Three PT boats carrying 90 men of Company D set out from Finschhafen at 18:00 on Christmas Day. The landing craft - three LCVPs and five LCMs - had set out at 14:15 and were making their slower way along the coast in broad daylight, unmolested by Japanese aircraft. The PT boats overtook the landing craft in the darkness and arrived off Malala at 23:45, fifteen minutes late. There was no preliminary bombardment because there was no enemy to bombard. The 90 assault troops transferred to six rubber boats - a maneuver made harder by the fact that the rehearsal had been cancelled. Two boats capsized in the surf. No one drowned. No equipment was lost. By 02:00 on 26 December the first wave was ashore. The second wave arrived 80 minutes late at 05:20, the sun not yet up. Two LCMs tried to beach and broached in steep surf, soaking radar equipment in salt water. The crews searched, found a better beach south of Cape Reamur, and by 13:00 had unloaded a hundred tons of equipment including a bulldozer, two jeeps, two 37 mm guns, bazookas, mortars, and the fragile radar sets that were the whole point of the operation.

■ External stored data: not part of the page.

O 0.154 1.614 8.897
O 10.647 1.713 9.037
O 3.745 2.413 8.955
In 5.887 2.862 9.043
In 0.548 5.688 9.033
In 7.572 5.706 9.142
O 4.155 7.361 9.156
Zn 6.466 11.79 9.242
O 1.489 7.512 9.298
In 9.775 13.244 9.271
In 3.984 5.276 9.395
O 11.005 4.273 9.619
In 5.974 8.474 9.592
O 3.142 11.99 9.598
In 3.985 0.434 9.73
O 9.446 6.59 9.657
In 1.307 11.059 9.766
O 12.609 10.242 10.017
In 9.664 8.764 10.102
O 7.618 3.785 10.184
O 2.063 4.501 10.236
O 5.801 1.25 10.323
In 9.489 2.902 10.394
In 13.116 8.235 10.444
In 12.343 1.333 10.553
O 6.458 6.471 10.761
In 3.031 8.119 10.821
O 7.655 9.051 10.781
O 11.247 12.947 10.797
O 8.715 0.872 10.89
O 4.796 4.029 10.872
O 13.18 6.045 11.045
In 11.011 5.798 11.082
O 4.672 9.335 11.111
O 1.473 9.409 11.246
O 6.287 11.82 11.197
Zn 3.151 2.973 11.285
O 11.192 7.879 11.346
O 2.935 1.06 11.383
O 0.83 12.011 11.743
O 10.869 2.229 11.831
O 9.943 10.281 11.754
In 6.855 0.606 11.909
In 6.532 4.461 11.922
In 12.026 11.294 11.853
O 0.18 1.352 12.133
Zn 7.341 7.483 12.127
In 1.4 5.356 12.161
In 7.923 10.687 12.177
Ga 4.995 10.808 12.171
Ga 1.621 0.19 12.28
O 3.005 6.697 12.255
O 9.703 4.88 12.416
In 10.025 0.239 12.541
O 6.991 2.69 12.903
O 2.101 3.512 12.931
O 3.595 11.725 12.921
In 1.794 10.527 13.034
O 8.241 12.592 13.053
O 12.541 9.75 13.164
O 8.758 7.917 13.283
In 10.674 8.731 13.268

A periodic cell (Ga6In60NO104Zn6, charge -1), relaxed in r2SCAN:
177
Lattice="13.4252 0 0 0 13.4252 0 0 0 13.4252" pbc="T T T"
O 6.232 10.241 0.027
In 10.412 3.332 0.204
O 11.407 12.496 0.213
O 5.817 0.315 0.271
O 12.396 3.852 0.398
In 0.444 2.35 0.613
In 9.075 6.111 0.723
O 0.783 6.175 0.718
O 1.886 0.461 0.759
O 2.921 9.229 0.786
O 9.892 1.439 0.882
O 11.057 6.893 1.048
In 2.594 7.147 0.954
In 3.939 13.187 1.179
In 6.165 2.254 1.291
O 3.87 5.503 1.503
O 0.933 11.119 1.494
In 7.28 12.744 1.536
O 4.168 1.931 1.733
In 5.863 5.993 1.731
In 3.044 3.633 1.775
O 9.461 4.314 1.805
O 10.434 9.69 1.768
In 12.338 10.598 1.761
In 12.844 5.16 1.906
In 5.59 9.877 2.03
In 11.071 0.216 2.055
O 12.985 1.266 2.213
O 1.06 3.608 2.29
O 5.499 11.997 2.377
O 6.26 4.027 2.516
O 7.273 1.165 2.644
O 7.908 6.342 2.626
In 0.914 13.036 2.625
O 5.533 7.784 2.689
In 2.256 9.992 2.749
O 9.018 12.427 2.688
O 7.495 9.644 2.849
O 2.86 12.19 2.833
In 11.135 7.882 2.906
O 2.296 7.7 2.966
O 12.29 12.256 3.029
O 12.823 9.058 3.136
In 8.185 4.31 3.402
O 12.547 6.379 3.523
Ga 7.644 7.938 3.535
In 9.305 10.467 3.485
O 11.945 3.724 3.716
O 4.229 9.88 3.688
In 0.239 2.487 3.973
In 8.542 0.603 4.135
O 10.609 0.874 4.122
O 1.713 1.002 4.098
O 9.496 8.309 4.119
Zn 5.283 4.075 4.233
O 3.545 3.352 4.347
In 0.64 7.827 4.348
In 3.944 7.815 4.318
In 4.146 11.988 4.447
O 1.68 9.615 4.741
Zn 10.743 2.712 4.806
O 8.759 2.805 4.85
O 4.544 5.8 4.869
O 4.728 0.618 4.975
Ga 3.216 1.651 4.99
O 0.896 4.146 5.097
O 10.328 11.238 5.098
O 6.901 4.599 5.228
In 11.693 12.781 5.19
In 12.51 5.118 5.295
O 7.103 7.613 5.261
O 0.169 12.123 5.355
In 2.668 4.977 5.599
O 2.298 7.063 5.639
O 8.015 10.029 5.847
O 12.728 1.357 5.885
O 8.051 13.173 5.91
O 13.159 6.922 6.025
O 5.427 11.484 5.987
O 2.741 12.104 6.179
Ga 7.809 3.441 6.375
O 11.144 3.932 6.434
In 5.942 6.271 6.424
O 4.632 8.124 6.371
In 6.115 9.563 6.368
In 6.135 0.199 6.498
O 10.481 6.951 6.499
In 8.858 8.2 6.453
In 1.027 10.529 6.471
In 1.089 0.12 6.57
O 2.343 1.768 6.641
In 9.144 11.42 6.862
Ga 12.031 7.881 7.086
O 6.763 2.184 7.205
O 8.552 4.639 7.536
In 2.744 7.792 7.545
O 10.907 12.489 7.51
In 12.241 2.497 7.599
N 12.887 9.428 7.583
O 2.799 5.036 7.685
O 0.158 4.107 7.816
In 3.941 11.36 7.755
In 10.475 5.409 7.931
O 7.081 7.511 7.895
O 9.752 9.448 7.999
O 2.481 9.815 7.968
Zn 12.112 11.131 8.127
O 0.537 12.129 8.075
O 5.723 4.937 8.185
In 1.934 3.021 8.307
O 5.286 13.004 8.264
O 5.705 10.161 8.401
O 12.13 6.777 8.671
O 8.331 12.058 8.711
O 0.301 1.647 8.94
O 10.758 1.739 8.924
O 3.815 2.416 8.95
In 5.917 2.885 9.03
In 7.579 5.761 9.089
In 0.415 5.548 9.211
O 4.088 7.33 9.21
In 9.871 13.284 9.234
O 1.405 7.41 9.301
Zn 6.537 11.785 9.274
In 3.958 5.235 9.453
O 10.913 4.308 9.634
O 9.406 6.679 9.62
In 5.907 8.459 9.617
O 3.192 12.047 9.646
In 13.056 8.588 9.748
In 4.04 0.485 9.792
In 1.286 11.305 9.831
In 9.623 8.847 9.967
O 12.58 10.63 10.046
O 7.629 3.824 10.135
O 5.875 1.284 10.33
In 9.511 2.908 10.317
O 2.07 4.407 10.284
In 12.427 1.478 10.556
O 6.441 6.503 10.719
O 7.632 9.105 10.733
O 8.744 0.905 10.827
In 2.905 8.124 10.834
O 11.297 13.08 10.808
O 4.797 4.036 10.965
In 10.978 5.915 11.016
O 13.054 5.654 11.143
O 11.335 8.036 11.098
O 1.448 9.549 11.121
O 4.61 9.315 11.156
O 6.268 11.837 11.215
O 3.034 1.099 11.505
Zn 3.174 3.026 11.499
O 9.953 10.323 11.706
O 10.877 2.286 11.805
O 0.836 12.112 11.822
In 6.901 0.596 11.912
In 6.595 4.455 11.912
In 12 11.389 11.907
Zn 7.419 7.48 12.023
O 0.234 1.446 12.179
In 7.932 10.678 12.194
Ga 4.946 10.826 12.165
Ga 1.655 0.261 12.343
In 1.235 5.231 12.325
O 2.789 6.687 12.279
O 9.688 4.952 12.397
In 10.055 0.316 12.525
O 7.075 2.684 12.907
In 1.7 10.51 13.031
O 3.554 11.73 12.971
O 8.272 12.616 13.046
O 2.168 3.514 13.158
O 8.818 7.97 13.155
In 10.784 8.709 13.152
O 12.598 9.818 13.196
O 6.941 5.886 13.39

On 27 December the Australians moved their radar equipment to a 150-foot hilltop on the east coast, towing 1,700-pound generators on sleds up the ridge. The equipment, briefly dunked in salt water on arrival, now had to contend with heat, humidity, and a wet season that was just beginning. It failed often. Replacement power supplies and transmitters arrived on 27 January 1944. By April the Allied advance had reached Madang, and the main Japanese air threat now came from Wewak further north - out of radar range from the east coast of Long Island. No. 338 Radar Station was ordered to move to Matafuna Point on the west coast. It took a week. A flying fox cable cableway was rigged to lower the equipment back down to sea level. The station went operational again at 19:00 on 11 April 1944 and stayed on the air until 28 January 1945. The garrison was, for a time, the furthest Allied position in the theater. Brigadier General William F. Heavey, who commanded the engineer brigade, was reportedly surprised when the capture was announced at all. The engineers built defenses, camps, and a 1,500-foot airstrip for Piper Cub aircraft in five days. Rumors ran through the garrison that the Japanese might try to retake the island. They never did. They had already accepted the loss of their staging point. On 17 February 1944 the main 592nd EBSR party left Long Island. Krueger, in his orders, praised them for aggressiveness and superior seamanship in accomplishing their mission against unusual odds - a mission in which no shot was fired.
Long Island is centered near 5.35 degrees south, 147.12 degrees east, at the northern end of the Vitiaz Strait in the Bismarck Sea. Recommended viewing altitude: 6,000-8,000 feet to see the full caldera rim, Lake Wisdom in the interior, and the active cone of Motmot rising from the lake's center. There are no airfields on the island today. The nearest airports are Madang (AYMD) to the southwest on the New Guinea mainland, Nadzab/Lae (AYNZ) to the south, and Hoskins (AYHK) to the east on New Britain. The island is surrounded by 1,000-2,000 meters of water and has no sheltered all-weather harbors. Expect cumulus buildup by midday and frequent squalls; the 1660 caldera eruption is a reminder that this is an active volcanic system.